I'm testing rclone now and syncing a directory that contains 32M files to Azure Blob Storage. I'm part way through the initial sync and have about 12M files (blobs) in the destination so far. With 12M blobs in the destination it takes rclone about 2 hours to start copying.

I am using the --fast-list option. Maybe it will help you out, too.

Or maybe it won't. I read some documentation today that said it may not actually be faster in some situations. I am going to try it without the option next time I start the sync and compare the "startup" times.

Im trying this method that was used in this process and it seems solid very similar to my original theory on this but when i try this command with the --no-traverse option i get this error

Transferred: 133.210 KiB / 133.210 KiB, 100%, 126.048 KiB/s, ETA 0s
Errors: 10 (retrying may help)
Elapsed time: 1.4s
2024/01/12 09:29:28 INFO :
Transferred: 133.210 KiB / 133.210 KiB, 100%, 126.048 KiB/s, ETA 0s
Errors: 10 (retrying may help)
Elapsed time: 1.4s

2024/01/12 09:29:28 DEBUG : 25 go routines active
2024/01/12 09:29:28 Failed to copy with 10 errors: last error was: googleapi: Error 400: Cannot insert legacy ACL for an object when uniform bucket-level access is enabled. Read more at Uniform bucket-level access  |  Cloud Storage  |  Google Cloud, invalid

here im only testing with a small excised portion of the list, I can't modify the uniform bucket-level access. So now im looking for another option to pass to rclone.

To just follow up on that last message to make this public and share. I found that using the --gcs-bucket-policy-only

Solve the uniform bucket level access ACL issue. I will post again hopefully with a full solution if this works the way I think it will.

1 Like

I retested without --fast-list and rclone starts finding and syncing changes much faster. I'm going to leave it off from now on.

I finished syncing 32M files to Azure Blob. Subsequent syncs take about 20 minutes to perform the 32M "checks". I am using --checkers 64.

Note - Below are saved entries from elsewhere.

DFT results

crystal, symmetry, system, method, result, lab value
BaCrOF₄, "Fdd2, no. 43", -, PBE+U, cell length a 7.987 Å; lattice parameter b 27.70 Å; cell length c 7.513 Å, -
ZrTiSi2O8, Pm, -, GGA-PBEsol, cell length a 5.067 Å; lattice parameter b 5.771 Å; cell length c 7.729 Å; D_calc 2.375 g cm⁻³; ⟨d_NN⟩ 1.694 Å; cell angle beta (conventional cell) 90.22 deg, -
α-Si3N4, P31c, -, LDA, cell length a 7.724 Å; cell length c 5.599 Å; D_calc 3.221 g cm⁻³; ⟨d_NN⟩ 1.721 Å; shortest interatomic distance involving Si 1.715 Å, "a = 7.748, c = 5.618 Å (hexagonal, 298 K, hexagonal form with the longer c axis), density = 3.1884 g/cm³ (α)"
FePt₂Ni, "P4/mmm, no. 123", uniaxially strained by -2.4% along [001], GGA-PBE, cell length a 2.743 Å; cell length c 7.225 Å; D_calc 15.42 g cm⁻³; ⟨d_NN⟩ 2.648 Å; minimum first-shell distance around Ni 2.646 Å; maximum distance from Ni to its first-shell neighbors 2.743 Å, "unstrained FePt2Ni (ferronickelplatinum, P4/mmm): a = 3.871, c = 3.635 Å, density = 15.39 g/cm³"
Hf2ZrRuN4, Pmmm, -1.6% biaxial strain in the (001) plane, r²SCAN, cell length a 3.160 Å; lattice parameter b 4.463 Å; cell length c 6.272 Å; D_calc 11.36 g cm⁻³; ⟨d_NN⟩ 2.204 Å; minimum first-shell distance around Zr 2.232 Å, -
indium mononitride, "F4̄3m, no. 216", -, GGA-PBEsol, cell length a 4.978 Å; D_calc 6.937 g cm⁻³; ⟨d_NN⟩ 2.156 Å, "a = 4.98 Å (3C, 298 K), density = 6.97 g/cm³ (cubic, X-ray)"
CuIn, "P3m1, no. 156", -, GGA-PBEsol, cell length a 3.109 Å; cell length c 8.575 Å; D_calc 8.254 g cm⁻³; ⟨d_NN⟩ 2.590 Å; shortest interatomic distance involving Cu 2.449 Å, -
NbW₃Se₈, "Pmm2, no. 25", uniaxially strained by -1% along [100], r²SCAN+D3(BJ), cell length a 3.306 Å; lattice parameter b 12.96 Å; cell length c 5.799 Å; D_calc 8.533 g cm⁻³; ⟨d_NN⟩ 2.534 Å; minimum first-shell distance around Se 2.525 Å, -
Ni₃Ge₂Si₃As₆, "I4̄3m, no. 217", -, GGA-PBE, cell length a 10.05 Å, -
1T-niobium(IV) telluride, "P3̄m1, no. 164", -, PBE+D3(BJ), cell length a 3.634 Å; cell length c 6.585 Å; D_calc 7.676 g cm⁻³; ⟨d_NN⟩ 2.789 Å; minimum first-shell distance around Te 2.789 Å; maximum distance from Te to its first-shell neighbors 2.789 Å, NbTe2 (C2/m): density = 7.6 g/cm³; NbTe2 (P-3m1): a = 3.66 Å (nanostructure)
ordered W₀.₅Mo₀.₅Te₂, "Pm, no. 6", ε_biax = +2% in the (001) plane, PBE+D3(BJ), cell length a 6.423 Å; lattice parameter b 3.545 Å; cell length c 13.07 Å; D_calc 8.836 g cm⁻³; ⟨d_NN⟩ 2.736 Å; minimum first-shell distance around Te 2.692 Å, -
ZnB₄Ge, "Pmmm, no. 47", at p = 3 GPa, GGA-PBEsol, cell length a 3.031 Å; lattice parameter b 3.494 Å; cell length c 5.263 Å; D_calc 5.400 g cm⁻³; ⟨d_NN⟩ 1.983 Å; minimum first-shell distance around Zn 2.467 Å, -
In2GaAlO6, R3, -3% biaxial strain in the (0001) plane, GGA-PBEsol, cell length a 5.053 Å; cell length c 13.94 Å; D_calc 6.826 g cm⁻³; ⟨d_NN⟩ 1.930 Å; minimum first-shell distance around Al 1.866 Å; maximum distance from Al to its first-shell neighbors 1.968 Å, -
beta-zirconium monosilicide, "Cmcm, no. 63", ε_biax = -1.5% in the (010) plane, GGA-PBE, cell length a 3.718 Å; lattice parameter b 10.02 Å; cell length c 3.709 Å; D_calc 5.734 g cm⁻³; ⟨d_NN⟩ 2.572 Å; minimum first-shell distance around Zr 2.712 Å, "ZrSi (Cmcm): a = 3.764, b = 9.917, c = 3.748 Å (diffraction, on the paper's own axes); unstrained ZrSi (FeB type, Pnma): density = 5.66 g/cm³"
ScAl3C3, P63/mmc, +1.5% biaxial strain in the (0001) plane, r²SCAN, cell length a 3.396 Å; cell length c 16.62 Å; D_calc 3.239 g cm⁻³; ⟨d_NN⟩ 2.076 Å; minimum first-shell distance around C 1.961 Å; maximum distance from C to its first-shell neighbors 2.082 Å, "unstrained ScAl3C3 (P63/mmc): a = 3.355, c = 16.776 Å"
ordered WSe₁.₇₅Te₀.₂₅, "P3m1, no. 156", ε_biax = -3% in the (0001) plane, PBE+D3(BJ), cell length a 3.207 Å; cell length c 26.14 Å; D_calc 10.10 g cm⁻³; ⟨d_NN⟩ 2.537 Å; minimum first-shell distance around Te 2.700 Å; maximum distance from Te to its first-shell neighbors 2.700 Å, -
Pt6ZnSn, P4/mmm, +2.4% uniaxial strain along [001], GGA-PBE, cell length a 5.600 Å; cell length c 4.093 Å; D_calc 17.52 g cm⁻³; ⟨d_NN⟩ 2.775 Å; minimum first-shell distance around Sn 2.800 Å; maximum distance from Sn to its first-shell neighbors 2.872 Å, -
Ru3CoAl6, P3m1, +1% uniaxial strain along [1-100], GGA-PBEsol, cell length a 4.154 Å; cell length c 10.02 Å; D_calc 5.856 g cm⁻³; ⟨d_NN⟩ 2.469 Å; minimum first-shell distance around Ru 2.459 Å; maximum distance from Ru to its first-shell neighbors 2.863 Å, -
Cd2SeTe, R3m, +3% biaxial strain in the (0001) plane, GGA-PBEsol, cell length a 4.584 Å; cell length c 21.25 Å; D_calc 5.558 g cm⁻³; ⟨d_NN⟩ 2.707 Å; minimum first-shell distance around Te 2.808 Å; maximum distance from Te to its first-shell neighbors 2.817 Å, -
GeSi2N4, Pm, -0.8% uniaxial strain along [100], GGA-PBEsol, cell length a 7.701 Å; lattice parameter b 2.969 Å; cell length c 7.773 Å; D_calc 3.970 g cm⁻³; ⟨d_NN⟩ 1.753 Å; minimum first-shell distance around N 1.723 Å, -
VNCl, Cmmm, at 6 GPa, GGA-PBE, cell length a 6.274 Å; lattice parameter b 8.557 Å; cell length c 2.955 Å; D_calc 4.203 g cm⁻³; ⟨d_NN⟩ 2.042 Å, -
LuGaO₃, "I4/mcm, no. 140", -, GGA-PBE, cell length a 5.383 Å; cell length c 7.564 Å; D_calc 8.869 g cm⁻³; ⟨d_NN⟩ 2.014 Å, LuGaO3 (phase not stated): density = 8.8 g/cm³
AgIn₃, "Cmmm, no. 65", -, r²SCAN, cell length a 6.219 Å; lattice parameter b 8.833 Å; cell length c 3.417 Å; D_calc 8.004 g cm⁻³; ⟨d_NN⟩ 3.110 Å, -
Ru₂Cu₃, "R3̄m, no. 166", ε_biax = -1.5% in the (0001) plane, GGA-PBEsol, cell length a 2.586 Å; cell length c 31.62 Å; D_calc 10.68 g cm⁻³; ⟨d_NN⟩ 2.539 Å; minimum first-shell distance around Ru 2.572 Å; maximum distance from Ru to its first-shell neighbors 2.656 Å, -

Maybe this doesn't apply in your case since you are using GCS.

quick question maybe you know. im using the following flags --no-traverse --fast-list --ignore-checksum --transfers 255 --checkers 255 --gcs-bucket-policy

i thought the ignore-checksum would not run the post copy check but mine is still doing that? any ideas why ??

--ignore-checksum        Skip post copy check of checksums

This is what this flag should do. Can you post some log file showing that it does not work?

might try --s3-disable-checksum or --s3-no-head

take one file and test those flag(s).

This topic was automatically closed 30 days after the last reply. New replies are no longer allowed.